But not every sector experienced growth: The manufacturing industry lost 14,000 jobs last month. Labor Secretary Thomas Perez spoke to us about this decline, along with the country’s new overtime rules that will allow employees making up to $47,476 eligible for overtime pay. 

On why manufacturing experienced a loss: 

Well, manufacturing is always an important sector…countries around the world aren’t doing as well as we are. They’re not buying as much. And when you have a strong dollar, coupled with a global economic downturn, that spells a challenge. What is important, though, when we look at the aggregate numbers here, is we’ve had a pretty darn good summer. We had two excellent months in June and July, followed by a solid month in August. And what you tend to see at this point in an economic recovery is that the pace of job growth slows a bit, and then the pace of wage growth ticks up. And we’re seeing exactly that.

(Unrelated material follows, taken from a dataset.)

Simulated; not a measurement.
{"formula": "Cs2SrEuBi2", "space_group": "P-4m2", "property": "altermagnetism and spin splitting", "method": {"name": "r²SCAN+rVV10", "program": "dft", "known_error": "Its classing of a given order agreed with a second analysis for all 137 antiferromagnets in our tests, so it is as sure as the calculated order and structure."}, "notes": ["In the calculated order, spins are opposed in all of the Eu–Eu pairs at 5.69 Å and in none at 8.04 Å. The real crystal's pattern can be another.", "The values leave out spin–orbit coupling.", "The remaining notes are on the crystal's structure and ground state.", "r²SCAN can make the volume of a compound of divalent Eu 5% too small.", "r²SCAN puts europium's filled 4f states too high, so the real gap may be much wider than r²SCAN's.", "The ground state's two gaps alone don't show whether spin–orbit coupling has inverted the bands.", "With spin–orbit coupling a gap in r²SCAN+rVV10 is usually too narrow, unless the bands are inverted, so it needn't be nearer the real one than the gap without.", "r²SCAN+rVV10 can choose the wrong magnetic order, or give one to a crystal that really has none."], "values": {"is_altermagnet": false, "largest_spin_moment_within_a_sphere_μB": 6.97}, "structure": {"cell": {"a": 5.688, "c": 8.94}, "sites": [["Cs", "2g", 0, 0.5, 0.3674], ["Sr", "1a", 0, 0, 0], ["Eu", "1b", 0.5, 0.5, 0], ["Bi", "2g", 0, 0.5, 0.8017]], "relaxed_in": "r²SCAN+rVV10", "starting_structure": "a calculated one from the Open Quantum Materials Database"}, "ground_state": {"method": "r²SCAN+rVV10", "program": "dft", "energy_above_hull_meV_per_atom": 1, "magnetic_order": "antiferromagnetic"}, "notes_on_the_results": {"notes": ["It isn't an altermagnet, since a translation takes one spin's atoms to the other's, which makes the two spins' bands the same at every k-point. None of the orders that were searched is one."]}}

On small businesses that may be unhappy with the new overtime rules: 

During the course of our outreach, we spoke to a lot of small business owners who understood that their most precious cargo is their workers. And when you’re paying somebody $24,000 and they’re working 60 hours a week, they’re in effect working 20 hours for free and that’s not fair. And a result of a very conscious decision that the Bush administration made in 2004, when they changed the rules to calculate who is eligible for overtime, what they did was they took all the leverage away from workers and gave it to businesses. So that you could create a situation where a person is considered a “manager,” spends 99 percent of his or her time stocking shelves, doing nothing that you would call management, [and] 1 percent of the time doing something you might call management, and they’re an exempt employee. And that’s inconsistent with both the letter and spirit of the Fair Labor Standards Act.